Greene Prairie was planted from 1943 to 1958–almost single-handedly–by Dr. Henry Greene a UW-Madison botany professor and expert on parasitic fungi.
Looking southeast we see a matrix of the grass prairie dropseed (Sporobolus heteropepis) and the baby rattle-shaped rattlesnake master (Eryngium yuccifolium). The large elephant ear leaves of prairie dock (Silphium terebinthinaceum) are in the lower right corner.
Although not in the Lake Wingra watershed, Greene Prairie is important for the quality of life of the broader Madison community. It is a social amenity, it provides critical wildlife habitat (think sandhill cranes and foxes) in an urban area, and it performs ecological services like infiltrating rainfall to the ground water.

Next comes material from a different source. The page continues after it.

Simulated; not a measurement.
{"material": "P2₁/c La₂Si₂O₇(001) on P4₂/mnm TiO₂(101)", "family": "junctions of semiconductors and insulators", "design": {"substrate": "TiO2", "film": "La2Si2O7", "fit": 1}, "method": "One abrupt interface between two stoichiometric slabs in vacuum, at 0 K, with the film strained to the substrate. Indices are on the axes of each space group's standard setting. Each crystal was relaxed beforehand in r²SCAN+rVV10 in VASP. The learned potential PET-MAD ranked its faces and endings, and with D3 chose the arrangement, and but for magnetic metals and some other magnets set the film's thinning and inner displacements and each slab's far face, which DFT holds as they are. r²SCAN+rVV10 in our DFT code (PAW, 480 eV, dipole correction) relaxed up to 6 Å on each side of the interface, and the same atoms of each slab alone, for up to three pairs of endings. The values are those of the pair with the highest work of separation less the cost of its two cuts, which is the potential's less what the bare slabs gain in DFT. Band edges are those of the unstrained bulk crystals in HSE06, plus any spin–orbit shift from r²SCAN in VASP, lined up by the atoms' potentials in each slab's middle, and followed to the interface along any field there.", "check_against_measurements": {"summary": "The valence offsets were compared with published measurements on 103 pairs, whatever face was measured, and the conduction offsets on 40, many of them derived from measured gaps. They were 0.91 and 0.93 eV off (root mean square). Half of the valence offsets were within 0.38 eV, but 19 missed by over 1 eV, and the worst by 3.9 eV. Sorted afterwards, those with a face that is said to be made neutral by a partly filled plane, or with a warning of a field, did no better than predicting no change, and those with a gap of over 6 eV were about 1.2 eV off. The work and the dipole are unchecked. About a fifth of the library was added after this comparison: most of its magnets, ordered alloys and semimetals, every crystal of over 24 atoms, and those with Pr, Nd or a noble gas.", "properties": {"valence offset": {"bar": "missed, with a mean error in a change of 0.92 eV, against a bar of 0.35 and 1.76 for predicting no change", "least_change_taken_as_resolved": "0.95 eV"}, "conduction offset": {"bar": "missed, with a mean error in a change of 0.70 eV, against a bar of 0.35 and 1.42 for predicting no change", "least_change_taken_as_resolved": "0.95 eV"}}}, "warnings": ["Only those faces of La₂Si₂O₇ that have small cells were tried, so it may have one of lower energy.", "Nothing tests how far the two crystals would react in time, or whether this interface could be grown. Other faces, endings or oxygen contents can give very different values."], "substrate": {"formula": "TiO2", "space_group": "P4_2/mnm", "lattice_lengths_A": [4.587, 4.587, 2.957], "face": "(101)", "cells_in_the_ending": 1, "outer_planes_before_relaxing": "O₂, Ti₂ at 0.8 Å, O₂ at 1.5 Å, O₂ at 2.5 Å", "on_the_relaxed_bare_face": "each element's outermost atom lies at a depth of 0.0 Å for O and 0.8 Å for Ti", "hse06_gap_eV": 3.37, "r2scan_rvv10_gap_without_spin_orbit_coupling_eV": 2.21, "spin_orbit_coupling_included": false, "bare_ionisation_energy_eV": 7.54, "bare_electron_affinity_eV": 4.16}, "film": {"formula": "La2Si2O7", "space_group": "P2_1/c", "lattice_lengths_A": [5.424, 8.746, 14.177], "face": "(001)", "cells_in_the_ending": 1, "outer_planes_before_relaxing": "LaO₂, SiO at 0.9 Å, LaO₂ at 2.1 Å, O₂ at 2.4 Å", "on_the_relaxed_bare_face": "each element's outermost atom lies at a depth of 0.0 Å for O, 1.0 Å for La and 1.2 Å for Si", "note": "The lattice lengths are the unstrained crystal's, and the bare levels the strained film's.", "hse06_gap_eV": 6.95, "r2scan_rvv10_gap_without_spin_orbit_coupling_eV": 5.57, "spin_orbit_coupling_included": true, "bare_ionisation_energy_eV": 7.33, "bare_electron_affinity_eV": 0.38}, "fit": "1 cell of La₂Si₂O₇(001) on 2 of TiO₂(101), with [100] along [10-1], in 50.1 Å² and 162 atoms; the film is strained by +4.9% and +0.6% in the plane and −2.3% along its normal", "values": {"valence_offset_eV": -0.83, "conduction_offset_eV": 2.75, "work_of_separation_J_per_m2": 1.65, "shortest_distance_across_A": 1.95, "interface_dipole_eV": -1.03, "alignment": "straddling (type I), with the lower conduction edge in TiO₂ and the higher valence edge in TiO₂"}, "standard_errors": {}, "definitions": {"valence_offset_eV": "The film's valence edge less the substrate's.", "conduction_offset_eV": "The film's conduction edge less the substrate's.", "work_of_separation_J_per_m2": "The energy to part the interface into two relaxed slabs, with the film still strained.", "shortest_distance_across_A": "The shortest distance between an atom of the substrate and one of the film.", "interface_dipole_eV": "How far joining raises the film's levels against the substrate's, from where a common vacuum level puts them."}, "search": ["the learned potential PET-MAD, with D3's dispersion, relaxed 32 placings of 2 pairs of endings, and has a work of separation of 1.74 J/m² for this one", "TiO₂ ends, before relaxing and in one cell of its face, in O₂, Ti₂ at 0.8 Å, O₂ at 1.5 Å, O₂ at 2.5 Å", "La₂Si₂O₇ ends, before relaxing and in one cell of its face, in LaO₂, SiO at 0.9 Å, LaO₂ at 2.1 Å, O₂ at 2.4 Å"], "other_endings": ["in the same DFT with La₂Si₂O₇ ending in LaO, O at 0.4 Å, SiO at 1.2 Å, LaO₂ at 2.4 Å, which ranks 0.27 J/m² behind: valence offset −0.95 eV, conduction offset +2.62 eV, dipole −2.22 eV and work of separation 1.46 J/m², with a bare ionisation energy of 6.26 eV for La₂Si₂O₇ and O–Ti nearest across (its joined cell's furthest atom, of O, moved 0.95 Å)"], "bonding": "shortest distance across 1.95 Å (O–Ti, the film's atom first); contacts within 1.17 times their covalent radii and 0.7 Å of both atoms' shortest: O–Ti 4.0 per nm² at 1.95 Å, La–O 6.0 per nm² at 2.28–3.02 Å", "structure": {"cell_A": [[0.0, 5.458, 0.0], [-9.175, 0.0, 0.0], [0.0, 0.0, 53.76]], "symbols": "O O Ti Ti O O O O Ti Ti O O O O Ti Ti O O O O Ti Ti O O O O Ti Ti O O O O Ti Ti O O O O Ti Ti O O O O Ti Ti O O O O Ti Ti O O O O Ti Ti O O O O Ti Ti O O O O Ti Ti O O O O Ti Ti O O O O Ti Ti O O O O Ti Ti O O O O Ti Ti O O O O La Si O O La O O O Si Si O O O La O O Si La O O O O La Si O O La O O O Si Si O O O La O O Si La O O O O La Si O O La O O O Si Si O O O La O O Si La O O", "substrate_atoms": 96, "positions_from_the_learned_potential_A": [[-3.26, 4.52, 7.27], [-3.63, 1.8, 7.26], [-4.36, 0.34, 8.07], [-2.52, 3.07, 8.07], [-1.39, 1.43, 8.71], [-0.9, 4.16, 8.71], [-3.22, 2.94, 9.74], [-3.66, 0.21, 9.74], [-4.69, 4.09, 10.42], [-2.19, 1.36, 10.42], [-1.38, 5.3, 11.21], [-0.91, 2.57, 11.21], [-3.18, 1.35, 12.18], [-3.7, 4.08, 12.18], [-4.59, 2.55, 12.95], [-2.29, 5.28, 12.95], [-1.4, 3.73, 13.7], [-0.9, 1.0, 13.7], [-3.19, 5.24, 14.68], [-3.69, 2.51, 14.68], [-4.59, 0.95, 15.43], [-2.29, 3.68, 15.43], [-1.4, 2.12, 16.19], [-0.9, 4.85, 16.19], [-3.19, 3.63, 17.16], [-3.69, 0.91, 17.16], [-4.59, 4.81, 17.92], [-2.29, 2.08, 17.92], [-1.4, 0.52, 18.68], [-0.9, 3.25, 18.68], [-3.19, 2.03, 19.65], [-3.69, 4.76, 19.65], [-4.59, 3.2, 20.4], [-2.29, 0.48, 20.4], [-1.41, 4.41, 21.13], [-0.91, 1.68, 21.19], [-3.23, 0.42, 22.17], [-3.69, 3.15, 22.16], [-4.52, 1.56, 22.92], [-2.48, 4.32, 23.04], [-1.4, 2.79, 23.68], [-0.94, 0.06, 23.55], [-3.2, 4.34, 24.7], [-3.67, 1.61, 24.68], [-4.91, 5.43, 25.66], [-2.19, 2.48, 25.41], [-1.22, 1.08, 26.18], [-0.76, 3.91, 26.1], [-7.84, 4.52, 7.27], [-8.21, 1.8, 7.26], [-8.95, 0.34, 8.07], [-7.11, 3.07, 8.07], [-5.98, 1.43, 8.71], [-5.49, 4.16, 8.71], [-7.81, 2.94, 9.74], [-8.25, 0.21, 9.74], [-0.11, 4.09, 10.42], [-6.77, 1.36, 10.42], [-5.97, 5.3, 11.21], [-5.5, 2.57, 11.21], [-7.77, 1.35, 12.18], [-8.28, 4.08, 12.18], [0.0, 2.55, 12.95], [-6.88, 5.28, 12.95], [-5.98, 3.73, 13.7], [-5.49, 1.0, 13.7], [-7.78, 5.24, 14.68], [-8.28, 2.51, 14.68], [0.0, 0.95, 15.43], [-6.88, 3.68, 15.43], [-5.98, 2.12, 16.19], [-5.49, 4.85, 16.19], [-7.78, 3.63, 17.16], [-8.28, 0.91, 17.16], [0.0, 4.81, 17.92], [-6.88, 2.08, 17.92], [-5.98, 0.52, 18.68], [-5.49, 3.25, 18.68], [-7.78, 2.03, 19.65], [-8.28, 4.76, 19.65], [0.0, 3.2, 20.4], [-6.88, 0.48, 20.4], [-5.96, 4.41, 21.2], [-5.47, 1.66, 21.19], [-7.78, 0.46, 22.14], [-8.26, 3.19, 22.14], [-9.16, 1.75, 22.86], [-6.86, 4.48, 22.89], [-5.94, 2.81, 23.59], [-5.55, 0.12, 23.77], [-7.79, 4.26, 24.59], [-8.29, 1.54, 24.6], [-0.1, 5.34, 25.1], [-6.77, 2.64, 25.15], [-6.22, 1.27, 26.29], [-5.73, 3.96, 26.12], [-4.09, 0.99, 45.44], [-4.5, 4.01, 46.5], [-5.67, 2.4, 45.51], [-3.79, 4.87, 45.32], [-2.27, 4.53, 44.98], [-0.87, 1.72, 44.15], [-0.32, 4.85, 44.07], [-6.83, 0.72, 44.04], [-4.74, 4.31, 44.01], [-7.18, 3.58, 43.8], [-6.18, 4.82, 43.4], [-1.24, 1.97, 42.62], [-0.57, 3.38, 42.12], [-2.82, 1.88, 42.18], [-0.39, 0.74, 41.88], [-7.27, 1.97, 41.82], [-6.15, 5.08, 41.81], [-5.15, 2.44, 40.86], [-3.58, 2.11, 40.74], [-0.78, 4.69, 40.02], [-2.88, 3.33, 39.93], [-3.38, 0.76, 39.82], [-7.97, 3.2, 39.75], [-7.49, 0.64, 39.67], [-5.36, 4.74, 39.57], [-8.17, 1.86, 38.84], [-0.56, 1.45, 38.71], [-1.57, 4.29, 37.8], [-2.63, 2.0, 37.76], [-4.96, 3.27, 37.63], [-7.41, 2.06, 37.41], [-5.1, 0.67, 37.37], [-5.85, 2.05, 36.95], [-1.45, 4.58, 36.21], [-2.21, 0.5, 35.8], [-9.06, 4.58, 35.76], [-2.34, 3.36, 35.54], [-4.67, 4.63, 35.41], [-5.73, 2.35, 35.37], [-6.74, 5.19, 34.47], [-8.3, 4.79, 34.33], [-1.95, 1.9, 33.6], [-8.99, 0.54, 33.49], [-8.5, 3.44, 33.42], [-3.93, 0.42, 33.35], [-4.42, 3.31, 33.24], [-6.51, 1.94, 33.15], [-3.74, 4.54, 32.4], [-2.17, 4.18, 32.26], [-1.17, 1.56, 31.43], [-9.15, 4.68, 31.38], [-6.9, 0.45, 31.32], [-4.52, 4.72, 30.97], [-6.88, 3.31, 30.96], [-6.1, 4.69, 30.52], [-1.12, 1.81, 29.85], [-0.58, 3.27, 29.43], [-2.55, 1.44, 29.16], [-0.12, 0.65, 29.26], [-7.06, 1.77, 28.85], [-6.4, 5.02, 28.98], [-4.96, 2.37, 28.94], [-3.75, 1.83, 28.09], [-1.81, 4.79, 27.9], [-3.08, 2.93, 27.1], [-3.89, 0.42, 27.27]], "relaxed_positions_A": [[-3.26, 4.52, 7.27], [-3.63, 1.8, 7.26], [-4.36, 0.34, 8.07], [-2.52, 3.07, 8.07], [-1.39, 1.43, 8.71], [-0.9, 4.16, 8.71], [-3.22, 2.94, 9.74], [-3.66, 0.21, 9.74], [-4.69, 4.09, 10.42], [-2.19, 1.36, 10.42], [-1.38, 5.3, 11.21], [-0.91, 2.57, 11.21], [-3.18, 1.35, 12.18], [-3.7, 4.08, 12.18], [-4.59, 2.55, 12.95], [-2.29, 5.28, 12.95], [-1.4, 3.73, 13.7], [-0.9, 1.0, 13.7], [-3.19, 5.24, 14.68], [-3.69, 2.51, 14.68], [-4.59, 0.95, 15.43], [-2.29, 3.68, 15.43], [-1.4, 2.12, 16.19], [-0.9, 4.85, 16.19], [-3.19, 3.63, 17.16], [-3.69, 0.91, 17.16], [-4.59, 4.81, 17.92], [-2.29, 2.08, 17.92], [-1.4, 0.52, 18.68], [-0.9, 3.25, 18.68], [-3.19, 2.03, 19.65], [-3.69, 4.76, 19.65], [-4.59, 3.2, 20.4], [-2.29, 0.48, 20.4], [-1.4, 4.4, 21.12], [-0.9, 1.68, 21.19], [-3.22, 0.42, 22.15], [-3.69, 3.15, 22.15], [-4.5, 1.55, 22.93], [-2.46, 4.31, 23.03], [-1.39, 2.79, 23.67], [-0.93, 0.06, 23.54], [-3.2, 4.35, 24.69], [-3.66, 1.61, 24.66], [-4.86, 5.42, 25.65], [-2.18, 2.49, 25.43], [-1.22, 1.08, 26.17], [-0.78, 3.9, 26.08], [-7.84, 4.52, 7.27], [-8.21, 1.8, 7.26], [-8.95, 0.34, 8.07], [-7.11, 3.07, 8.07], [-5.98, 1.43, 8.71], [-5.49, 4.16, 8.71], [-7.81, 2.94, 9.74], [-8.25, 0.21, 9.74], [-0.11, 4.09, 10.42], [-6.77, 1.36, 10.42], [-5.97, 5.3, 11.21], [-5.5, 2.57, 11.21], [-7.77, 1.35, 12.18], [-8.28, 4.08, 12.18], [0.0, 2.55, 12.95], [-6.88, 5.28, 12.95], [-5.98, 3.73, 13.7], [-5.49, 1.0, 13.7], [-7.78, 5.24, 14.68], [-8.28, 2.51, 14.68], [0.0, 0.95, 15.43], [-6.88, 3.68, 15.43], [-5.98, 2.12, 16.19], [-5.49, 4.85, 16.19], [-7.78, 3.63, 17.16], [-8.28, 0.91, 17.16], [0.0, 4.81, 17.92], [-6.88, 2.08, 17.92], [-5.98, 0.52, 18.68], [-5.49, 3.25, 18.68], [-7.78, 2.03, 19.65], [-8.28, 4.76, 19.65], [0.0, 3.2, 20.4], [-6.88, 0.48, 20.4], [-5.97, 4.4, 21.19], [-5.47, 1.66, 21.17], [-7.77, 0.46, 22.13], [-8.26, 3.19, 22.13], [-9.16, 1.75, 22.87], [-6.85, 4.47, 22.89], [-5.95, 2.79, 23.58], [-5.53, 0.1, 23.74], [-7.78, 4.26, 24.58], [-8.29, 1.55, 24.6], [-0.09, 5.34, 25.09], [-6.74, 2.64, 25.17], [-6.17, 1.25, 26.22], [-5.71, 3.95, 26.1], [-4.13, 0.99, 45.54], [-4.54, 4.01, 46.6], [-5.71, 2.41, 45.61], [-3.83, 4.88, 45.43], [-2.3, 4.54, 45.08], [-0.91, 1.73, 44.25], [-0.36, 4.85, 44.17], [-6.87, 0.72, 44.14], [-4.78, 4.32, 44.11], [-7.22, 3.59, 43.9], [-6.22, 4.83, 43.5], [-1.28, 1.98, 42.72], [-0.61, 3.39, 42.22], [-2.86, 1.89, 42.28], [-0.43, 0.75, 41.98], [-7.31, 1.97, 41.92], [-6.19, 5.08, 41.91], [-5.19, 2.45, 40.96], [-3.62, 2.11, 40.84], [-0.82, 4.7, 40.12], [-2.92, 3.34, 40.03], [-3.42, 0.77, 39.92], [-8.01, 3.21, 39.85], [-7.53, 0.64, 39.77], [-5.4, 4.74, 39.67], [-8.21, 1.86, 38.94], [-0.6, 1.46, 38.81], [-1.61, 4.3, 37.9], [-2.67, 2.0, 37.86], [-5.0, 3.28, 37.73], [-7.45, 2.06, 37.51], [-5.14, 0.68, 37.47], [-5.89, 2.06, 37.06], [-1.49, 4.59, 36.32], [-2.25, 0.51, 35.9], [-9.1, 4.59, 35.86], [-2.38, 3.37, 35.64], [-4.71, 4.64, 35.52], [-5.77, 2.35, 35.47], [-6.78, 5.2, 34.57], [-8.34, 4.79, 34.43], [-1.99, 1.9, 33.7], [-9.03, 0.55, 33.59], [-8.54, 3.44, 33.52], [-3.97, 0.43, 33.45], [-4.46, 3.31, 33.34], [-6.55, 1.95, 33.25], [-3.79, 4.54, 32.5], [-2.21, 4.19, 32.34], [-1.2, 1.54, 31.48], [-9.2, 4.68, 31.49], [-6.94, 0.47, 31.37], [-4.56, 4.72, 31.06], [-6.91, 3.32, 31.04], [-6.13, 4.7, 30.6], [-1.16, 1.8, 29.91], [-0.63, 3.26, 29.49], [-2.58, 1.42, 29.19], [-0.17, 0.64, 29.31], [-7.08, 1.77, 29.05], [-6.41, 5.03, 29.05], [-4.98, 2.38, 28.9], [-3.76, 1.83, 28.09], [-1.78, 4.79, 27.93], [-3.07, 2.93, 27.11], [-3.87, 0.42, 27.26]], "largest_force_eV_per_A": 0.077}, "run_times": ["structure search with the learned potential PET-MAD and D3 (162 atoms): 487 s on 16 vCPUs (Intel Xeon).", "r²SCAN+rVV10 potentials and edges of a bulk crystal in our DFT code, 2 runs (6 to 44 atoms): 4 to 11 s each on 16 vCPUs (AMD EPYC).", "HSE06 band edges of a bulk crystal in our DFT code (6 atoms): 6 s on 16 vCPUs (AMD EPYC).", "HSE06 band edges of a bulk crystal in our DFT code (44 atoms): 19 s on 60 vCPUs (AMD EPYC).", "r²SCAN+rVV10 relaxation of a slab in our DFT code, 5 runs (66 to 162 atoms): 83 to 658 s each on 16 vCPUs (AMD EPYC).", "r²SCAN+rVV10 single point of a slab in our DFT code, 5 runs (66 to 162 atoms): 27 to 139 s each on 16 vCPUs (AMD EPYC)."]}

Dr. Greene created a masterpiece that has withstood the test of time (until recently) as the second oldest restoration in the world (Curtis Prairie is the earliest restoration dating from 1935), but today this elegant prairie is threatened by storm water runoff and the pest plant reed canary grass (Phalaris arundinacea). Reed canary grass since 1993 forms a near monoculture in the southern part of Greene Prairie. In 2007 reed canary grass occupied 9.8 acres of the 50 acre prairie (Wegener and Zedler, 2009.) The pest plant’s invasion and steady march across the prairie is driven by storm water runoff. To understand how and why storm water facilitates reed canary grass invasions, see the Zedler Lab Leaflet # 5.
The sustainable long-term solution is to direct storm water away from the Arboretum, not into it. Outdated and old-fashioned storm water management strategies and tactics that rely upon channels, ponds, concrete and riprap will not protect the treasured Greene Prairie.